Output range, inclusive: from the line containing "MnPS₃ (manganese phosphorus" to the line containing "HfTa₂C₃ (I4/mmm) by". Restate those lines from the data below word for word and only those.

━━ SOURCE INFORMATION

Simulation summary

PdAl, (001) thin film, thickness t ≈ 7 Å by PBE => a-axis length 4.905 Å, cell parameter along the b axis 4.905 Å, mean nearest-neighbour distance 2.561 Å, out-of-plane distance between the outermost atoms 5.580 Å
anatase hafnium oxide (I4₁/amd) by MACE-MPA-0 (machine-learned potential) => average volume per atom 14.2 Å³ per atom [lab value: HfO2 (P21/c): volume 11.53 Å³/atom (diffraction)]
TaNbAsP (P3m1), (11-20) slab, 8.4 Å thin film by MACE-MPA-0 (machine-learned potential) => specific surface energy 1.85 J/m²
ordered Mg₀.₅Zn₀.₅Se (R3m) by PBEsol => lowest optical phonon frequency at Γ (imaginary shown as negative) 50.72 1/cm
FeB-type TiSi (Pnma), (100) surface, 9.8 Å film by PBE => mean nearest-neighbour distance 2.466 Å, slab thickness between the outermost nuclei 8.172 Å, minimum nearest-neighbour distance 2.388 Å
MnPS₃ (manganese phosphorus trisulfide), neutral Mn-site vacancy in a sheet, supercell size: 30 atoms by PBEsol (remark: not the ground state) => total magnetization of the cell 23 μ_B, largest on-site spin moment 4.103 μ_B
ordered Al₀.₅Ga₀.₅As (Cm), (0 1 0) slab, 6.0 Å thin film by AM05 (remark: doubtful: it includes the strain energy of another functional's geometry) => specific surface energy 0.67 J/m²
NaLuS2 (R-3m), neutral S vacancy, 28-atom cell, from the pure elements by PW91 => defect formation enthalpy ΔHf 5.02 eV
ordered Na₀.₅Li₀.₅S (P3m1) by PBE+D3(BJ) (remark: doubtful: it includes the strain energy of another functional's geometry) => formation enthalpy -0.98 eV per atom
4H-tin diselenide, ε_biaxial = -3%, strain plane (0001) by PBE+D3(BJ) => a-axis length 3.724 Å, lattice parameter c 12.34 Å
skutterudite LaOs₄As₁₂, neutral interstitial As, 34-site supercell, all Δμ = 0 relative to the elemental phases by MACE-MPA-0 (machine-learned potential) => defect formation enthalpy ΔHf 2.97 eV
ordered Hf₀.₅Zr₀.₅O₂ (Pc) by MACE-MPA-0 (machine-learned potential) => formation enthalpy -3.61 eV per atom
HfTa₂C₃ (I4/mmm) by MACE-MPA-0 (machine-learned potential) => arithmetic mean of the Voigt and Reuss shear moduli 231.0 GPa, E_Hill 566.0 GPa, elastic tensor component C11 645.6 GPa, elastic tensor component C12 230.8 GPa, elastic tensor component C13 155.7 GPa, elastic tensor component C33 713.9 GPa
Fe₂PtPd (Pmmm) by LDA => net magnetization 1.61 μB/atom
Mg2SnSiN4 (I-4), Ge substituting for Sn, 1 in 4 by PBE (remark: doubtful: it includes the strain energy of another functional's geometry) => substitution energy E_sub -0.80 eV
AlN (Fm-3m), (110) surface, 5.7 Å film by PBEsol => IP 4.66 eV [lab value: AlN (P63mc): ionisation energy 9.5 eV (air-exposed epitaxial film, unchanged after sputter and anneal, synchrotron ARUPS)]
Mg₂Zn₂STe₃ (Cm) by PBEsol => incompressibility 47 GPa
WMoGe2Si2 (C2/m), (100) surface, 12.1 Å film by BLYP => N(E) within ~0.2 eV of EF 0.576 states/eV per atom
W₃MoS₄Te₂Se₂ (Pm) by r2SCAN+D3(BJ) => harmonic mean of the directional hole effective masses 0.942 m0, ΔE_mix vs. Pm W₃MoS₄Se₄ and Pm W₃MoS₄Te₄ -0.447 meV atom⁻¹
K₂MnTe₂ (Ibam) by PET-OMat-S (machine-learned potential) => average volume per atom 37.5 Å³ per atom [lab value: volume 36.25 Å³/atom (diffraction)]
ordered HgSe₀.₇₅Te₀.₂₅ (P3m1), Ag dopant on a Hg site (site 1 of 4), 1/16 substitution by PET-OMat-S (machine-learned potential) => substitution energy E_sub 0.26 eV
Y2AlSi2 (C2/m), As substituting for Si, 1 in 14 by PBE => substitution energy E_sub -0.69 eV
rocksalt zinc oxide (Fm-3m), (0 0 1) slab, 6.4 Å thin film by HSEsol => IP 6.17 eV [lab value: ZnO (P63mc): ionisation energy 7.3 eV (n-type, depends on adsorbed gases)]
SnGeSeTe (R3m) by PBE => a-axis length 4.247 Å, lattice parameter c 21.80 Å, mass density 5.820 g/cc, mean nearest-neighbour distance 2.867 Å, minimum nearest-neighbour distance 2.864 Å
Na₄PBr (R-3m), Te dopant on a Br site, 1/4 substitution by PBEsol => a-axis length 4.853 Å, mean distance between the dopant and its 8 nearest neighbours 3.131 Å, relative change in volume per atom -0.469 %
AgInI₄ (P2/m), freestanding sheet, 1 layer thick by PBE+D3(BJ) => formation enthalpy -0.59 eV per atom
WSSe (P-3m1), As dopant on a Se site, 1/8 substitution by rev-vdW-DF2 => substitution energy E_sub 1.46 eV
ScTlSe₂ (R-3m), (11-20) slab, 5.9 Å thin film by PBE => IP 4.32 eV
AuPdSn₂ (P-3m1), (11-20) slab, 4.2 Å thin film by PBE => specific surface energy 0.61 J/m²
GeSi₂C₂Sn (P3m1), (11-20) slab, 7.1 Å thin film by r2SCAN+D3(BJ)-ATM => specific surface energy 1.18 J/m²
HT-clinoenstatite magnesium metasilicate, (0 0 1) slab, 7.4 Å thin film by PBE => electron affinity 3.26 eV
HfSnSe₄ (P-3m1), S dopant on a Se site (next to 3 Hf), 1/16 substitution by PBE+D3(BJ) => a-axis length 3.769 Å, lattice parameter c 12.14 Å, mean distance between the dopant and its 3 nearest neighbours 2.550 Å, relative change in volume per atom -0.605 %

━━━━
━━ SOURCE INFORMATION

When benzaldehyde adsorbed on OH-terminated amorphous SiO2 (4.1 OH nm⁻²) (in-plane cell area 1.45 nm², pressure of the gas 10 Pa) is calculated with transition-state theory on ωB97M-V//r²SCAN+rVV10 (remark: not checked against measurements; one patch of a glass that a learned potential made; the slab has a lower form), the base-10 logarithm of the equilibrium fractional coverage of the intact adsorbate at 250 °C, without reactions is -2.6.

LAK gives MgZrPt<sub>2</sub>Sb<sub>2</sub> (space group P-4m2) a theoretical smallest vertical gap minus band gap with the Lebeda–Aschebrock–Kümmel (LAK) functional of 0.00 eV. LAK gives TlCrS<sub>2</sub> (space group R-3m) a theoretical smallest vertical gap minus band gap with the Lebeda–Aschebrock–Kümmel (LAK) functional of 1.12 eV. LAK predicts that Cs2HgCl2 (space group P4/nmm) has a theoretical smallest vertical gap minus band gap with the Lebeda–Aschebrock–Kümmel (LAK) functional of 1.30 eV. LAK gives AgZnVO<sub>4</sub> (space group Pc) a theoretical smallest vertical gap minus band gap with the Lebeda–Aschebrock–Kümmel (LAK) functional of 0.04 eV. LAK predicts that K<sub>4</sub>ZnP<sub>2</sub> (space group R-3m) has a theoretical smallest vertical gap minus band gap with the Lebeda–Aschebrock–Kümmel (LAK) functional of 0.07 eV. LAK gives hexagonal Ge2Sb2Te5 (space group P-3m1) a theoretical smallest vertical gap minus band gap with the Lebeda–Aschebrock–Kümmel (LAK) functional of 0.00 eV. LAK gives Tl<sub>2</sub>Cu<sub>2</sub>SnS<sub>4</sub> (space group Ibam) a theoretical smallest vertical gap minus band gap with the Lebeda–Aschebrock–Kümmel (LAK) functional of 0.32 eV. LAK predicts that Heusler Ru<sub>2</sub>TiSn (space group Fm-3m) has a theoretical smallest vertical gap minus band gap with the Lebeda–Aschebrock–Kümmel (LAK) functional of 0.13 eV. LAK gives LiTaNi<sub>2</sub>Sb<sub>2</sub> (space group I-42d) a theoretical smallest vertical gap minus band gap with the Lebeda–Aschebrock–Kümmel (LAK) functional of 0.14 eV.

━━━━

__RESPONSE TO THIS EXERCISE__:
MnPS₃ (manganese phosphorus trisulfide), neutral Mn-site vacancy in a sheet, supercell size: 30 atoms by PBEsol (remark: not the ground state) => total magnetization of the cell 23 μ_B, largest on-site spin moment 4.103 μ_B
ordered Al₀.₅Ga₀.₅As (Cm), (0 1 0) slab, 6.0 Å thin film by AM05 (remark: doubtful: it includes the strain energy of another functional's geometry) => specific surface energy 0.67 J/m²
NaLuS2 (R-3m), neutral S vacancy, 28-atom cell, from the pure elements by PW91 => defect formation enthalpy ΔHf 5.02 eV
ordered Na₀.₅Li₀.₅S (P3m1) by PBE+D3(BJ) (remark: doubtful: it includes the strain energy of another functional's geometry) => formation enthalpy -0.98 eV per atom
4H-tin diselenide, ε_biaxial = -3%, strain plane (0001) by PBE+D3(BJ) => a-axis length 3.724 Å, lattice parameter c 12.34 Å
skutterudite LaOs₄As₁₂, neutral interstitial As, 34-site supercell, all Δμ = 0 relative to the elemental phases by MACE-MPA-0 (machine-learned potential) => defect formation enthalpy ΔHf 2.97 eV
ordered Hf₀.₅Zr₀.₅O₂ (Pc) by MACE-MPA-0 (machine-learned potential) => formation enthalpy -3.61 eV per atom
HfTa₂C₃ (I4/mmm) by MACE-MPA-0 (machine-learned potential) => arithmetic mean of the Voigt and Reuss shear moduli 231.0 GPa, E_Hill 566.0 GPa, elastic tensor component C11 645.6 GPa, elastic tensor component C12 230.8 GPa, elastic tensor component C13 155.7 GPa, elastic tensor component C33 713.9 GPa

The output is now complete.